Member-only story
Exploring KMeans Clustering: Implementation, Advantages, and Challenges
In this blog post, we will explore how the KMeans algorithm can be effectively utilized for clustering articles.
I have deep dived into the implementation in the following video
Many of the fundamental steps are discussed in my previous article on keyword extraction, which can be found here
To evaluate the effectiveness of KMeans, we will select articles from three distinct categories: Geography, Sports, and Mathematics. We will randomly sample 1000 articles from each of these categories.

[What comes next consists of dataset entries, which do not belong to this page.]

{"compound": "otherwise H-covered Si(001)-2×1", "system": "reaction AsH3(g) → AsH2* + H* (dissociative adsorption) at the two atoms of one dimer (bare Si and bare Si), 2.36 nm² cell", "method": "r2SCAN+rVV10", "zero-point correction to the activation barrier (from the adsorbed state) [eV]": -0.08, "zero-point correction to the transition-state energy (relative to the separated reactants) [eV]": -0.01, "zero-point correction to the adsorption energy before reaction [eV]": 0.07, "zero-point correction to the reaction energy (from the separated reactants to the product) [eV]": 0.06}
Computed values

[DFT (r2SCAN)] cubic AgCs2F6Na (space group Fm-3m, no. 225): volume per atom = 17 A^3/atom
[GW (G₀W₀@HSE06)] triclinic Nb2O5 (space group P-1, no. 2), at 16 GPa: calculated direct gap Eg,dir = 3.831 eV; vs experimental value: Nb2O5 (orthorhombic T-phase, Pbam) at ambient pressure: band gap 3.42 eV (powder, UV-vis spectroscopy)
[hybrid DFT (HSE06)] orthorhombic Al3Mo13 (space group Amm2, no. 38): D(E) averaged from about 0.4 eV below to about 0.4 eV above EF = 0.493 states/eV per atom
[rSCAN] trigonal Mo2Se3Te5W2 (space group P3m1, no. 156) (remark: doubtful: it includes the strain energy of another functional's geometry): ΔHf = -0.3 eV atom⁻¹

{"formula": "CuSe", "sg": "Pmmn", "case": "using the CuTe cell parameters", "xc": "HSE06+D3(BJ)", "min. optical phonon freq. at Γ (imag. as negative) [cm⁻¹]": 50.19}
{"formula": "La₆MoSe₁₂", "sg": "R3̄", "xc": "GGA-PBEsol", "min. optical phonon freq. at Γ (imag. as negative) [cm⁻¹]": -107.7}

First-principles data

LAK on r²SCAN geometries predicts that a Zn atom (bonded to 4 O at 1.96 to 2.08 Å) in a-In–Ga–Zn–O with cation ratio In:Ga:Zn = 3:1:2 (defect-free, quenched sample 1) (remark: such values missed their lab check; a learned potential made the glass) has a ⁶⁷Zn quadrupole coupling C_Q (eQV_zz/h) of 19.6 MHz. DFT (LDA) predicts that an anatase cell of 8 TiO₂ units with 1 of its oxygen atoms replaced by sulfur (stress-free) (remark: the same calculation in r2SCAN+rVV10 missed its lab check; these methods wrongly put other TiO2 phases below rutile) has a relative phase energy E − E(rutile) of -33.5 meV per formula unit. DFT-r2SCAN predicts that a Ge dopant on a P site in cubic aluminum phosphide has a net atomic charge of Ge from Bader analysis, defect charge state 0 of -2.02 e and a net atomic charge of Ge from Bader analysis, defect charge state -1 of -2.44 e. r²SCAN ΔSCF gives an O atom (neighbours Zn at 1.96 Å (which has 5 O), In at 2.11 Å (6 O), In at 2.13 Å (3 O); 3.06 Å from the defect) at an O vacancy holding one H (charge -1; as H on metal; the missing O was bonded to 3 In and 1 Zn; nearest metals In at 1.7 Å, In at 2.0 Å, In at 2.3 Å, In at 3.5 Å and In at 3.9 Å) in amorphous In-Ga-Zn oxide (In:Ga:Zn = 10:1:1) (remark: not checked against measurements; a learned potential made the glass; it may ionize in a larger cell; metals trap two of the electrons, and in HSE06 such forms are almost never as stable as charge +1; without the cell's charged background, about 0.2 eV higher per unit of positive charge) an O 1s XPS binding energy shift vs. the mean over O atoms in the defect-free film of -0.32 eV. r²SCAN + transition-state theory with r²SCAN vibrations predicts that niobium disilicide in P6₂22 (0.2 at.% excess Nb) (remark: this method missed its lab check on diffusion in compounds; a lower path may exist) has an activation energy for net-transport (non-tracer) diffusion of Nb along the c axis at 300 °C of 1.66 eV, a log10 of the mass-transport (non-tracer) diffusion coefficient of Nb along the c axis in cm²/s at 100 °C of -27.1, a log10 of the mass-transport (non-tracer) diffusion coefficient of Nb along the c axis in cm²/s at 300 °C of -19.1, a log10 of the mass-transport (non-tracer) diffusion coefficient of Nb along the c axis in cm²/s at 400 °C of -17.0, a frequency factor D0 for net transport of niobium along c, as distinct from tracer diffusion of 3e-05 cm²/s and a c-axis diffusion activation volume of Nb for net transport, not tracer diffusion of 0.26 atomic volumes. DFT-r2SCAN predicts that C at the coincidence interface of Cu(111) with Ru(0001) (most stable site, one solute atom per 0.72 nm², matched at 13:12 surface cells, rotated by 16.1°, Ru strained by -2.7% and -2.7%) (remark: an idealized interface, with no sites tried inside the Ru) has a distance between the carbon solute and its closest ruthenium neighbor of 1.96 angstrom, a distance between the carbon solute and its closest copper neighbor of 1.96 angstrom, a Bader charge of the carbon solute of -0.88 e and a carbon solute atomic volume from Voronoi analysis of 8.3 Å^3. r²SCAN+rVV10 predicts that wurtzite GaN co-doped with Li (2.08% of cation sites) and Si (4.17% of cation sites) (stress-free, one quasi-random Ga45Si2LiN48 cell) has a (Z*11 + Z*22)/2 of Ga, mean, with axis 3 along c of 2.64 e, a mean Born dynamical charge of Ga along [0001] or [001] (c axis) of 2.77 e, a (Z*11 + Z*22)/2 of Si, mean, with axis 3 along c of 3.12 e, a mean Born dynamical charge of Si along [0001] or [001] (c axis) of 3.24 e, a (Z*11 + Z*22)/2 of Li, mean, with axis 3 along c of 0.93 e and a mean Born dynamical charge of Li along [0001] or [001] (c axis) of 1.00 e. r²SCAN+rVV10 gives the reaction N-H* + SiH2(NEt2)2 → N-SiH2(NEt2)* + HNEt2 (SiH2(NEt2)2 = bis(diethylamino)silane) on a-Si₃N₄ with an areal density of 4.3 per nm² for NH₂ and 4.3 per nm² for NH (2.33 nm² cell) (remark: its edge-sharing tetrahedra may be unusually reactive; one patch of a glass that a learned potential made; the slab has a lower form) a bond distance of the new Si-N bond in the final state of 1.70 angstrom.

Computed values

Within Boltzmann equation in r²SCAN+rVV10, MgCaSe2 (#166) (temperature: 300) is found to have an isotropic average of the lattice thermal conductivity tensor at 300 K (Boltzmann transport, r2SCAN meta-GGA) of 6.56 W/mK, a lowest directional κL at 300 K (r2SCAN+vdW) of 6.10 W/mK, a ratio of largest to smallest principal lattice thermal conductivity at 300 K from the phonon Boltzmann equation at the r²SCAN level of 1.22, a mean relative phonon linewidth at 300 K (BTE, r2SCAN) of 1.90 % and a ratio of coherence conductivity κc to total lattice thermal conductivity κL at 300 K (BTE with the r2SCAN functional) of 3.00 %.
Within Boltzmann equation in r²SCAN, PdZnO2 (#131) (temperature: 300) is found to have an isotropic average of the lattice thermal conductivity tensor at 300 K (Boltzmann transport, r2SCAN meta-GGA) of 33.98 W/mK, a worst-direction phonon thermal conductivity kph at 300 K (Boltzmann transport, r2SCAN) of 18.02 W/mK, a ratio of largest to smallest principal lattice thermal conductivity at 300 K from the phonon Boltzmann equation at the r²SCAN level of 2.33, a mean relative phonon linewidth at 300 K (BTE, r2SCAN) of 0.59 % and a ratio of coherence conductivity κc to total lattice thermal conductivity κL at 300 K (BTE with the r2SCAN functional) of 0.64 %.
Within Boltzmann equation in r²SCAN+rVV10, AlSi8As (R3m) (temperature: 300, grain: 20) is found to have an isotropic average of the lattice thermal conductivity tensor at 300 K (Boltzmann transport, r2SCAN meta-GGA) of 63.95 W/mK, a worst-direction phonon thermal conductivity kph at 300 K (Boltzmann transport, r2SCAN) of 33.12 W/mK, a ratio of largest to smallest principal lattice thermal conductivity at 300 K from the phonon Boltzmann equation at the r²SCAN level of 2.40, a mean relative phonon linewidth at 300 K (BTE, r2SCAN) of 0.33 %, a ratio of coherence conductivity κc to total lattice thermal conductivity κL at 300 K (BTE with the r2SCAN functional) of 0.26 % and a direction-averaged lattice thermal conductivity κL for 20 nm grains at 300 K from dispersion-corrected r2SCAN of 9.47 W/mK.
Within Boltzmann equation in r²SCAN, ZrBa4As4 (#14) (temperature: 300) is found to have an isotropic average of the lattice thermal conductivity tensor at 300 K (Boltzmann transport, r2SCAN meta-GGA) of 0.60 W/mK, a worst-direction phonon thermal conductivity kph at 300 K (Boltzmann transport, r2SCAN) of 0.55 W/mK, a ratio of largest to smallest principal lattice thermal conductivity at 300 K from the phonon Boltzmann equation at the r²SCAN level of 1.13, a mode-averaged phonon linewidth normalized by frequency at 300 K with the r2SCAN meta-GGA of 2.5 % and a proportion of the phonon thermal conductivity due to interband tunnelling at 300 K in r2SCAN of 31 %.
Within Boltzmann equation in r²SCAN, Gd2O3 (gadolinium sesquioxide) (#167) (temperature: 300) (remark: without scattering by spins) is found to have an isotropic average of the lattice thermal conductivity tensor at 300 K (Boltzmann transport, r2SCAN meta-GGA) of 10.29 W/mK, a lowest directional κL at 300 K (r2SCAN) of 9.10 W/mK and a ratio of largest to smallest principal lattice thermal conductivity at 300 K from the phonon Boltzmann equation at the r²SCAN level of 1.19. When Gd2O3 (Ia-3) is measured, the thermal conductivity is 0.1 W/(cm K), or 10 W/(m K).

pattern = r'\b(?:player|team|score)\b'
sports_df = df[df['articles'].str.contains(pattern, case=False)].sample(frac=1)[:1000]
sports_df["category"] = "sports"
sports_df.shape
pattern = r'\b(?:theorem|proof|equation|formula)\b'
maths_df = df[df['articles'].str.contains(pattern, case=False)].sample(frac=1)[:1000]
maths_df["category"] = "mathematics"
maths_df.shape
pattern = r'\b(?:river|lake|ocean)\b'
geo_df = df[df['articles'].str.contains(pattern, case=False)].sample(frac=1)[:1000]
geo_df["category"] = "geography"
geo_df.shape
Let’s combine these articles into a unified dataframe.
df = pd.concat([sports_df, maths_df, geo_df], axis=0).drop_duplicates().sample(frac=1)
df.shape
Kmeans Intuition
Let’s aim to develop a fundamental intuition of how KMeans operates. To achieve this, we’ll simplify the problem by considering nine articles (three on Sports, three on Mathematics, and three on Geography). Here’s how the articles appear in vector space.

Consider a scenario where we aim to segment these articles into three clusters. While humans can easily discern a decision boundary to separate these articles visually, KMeans accomplishes this through multiple iterations.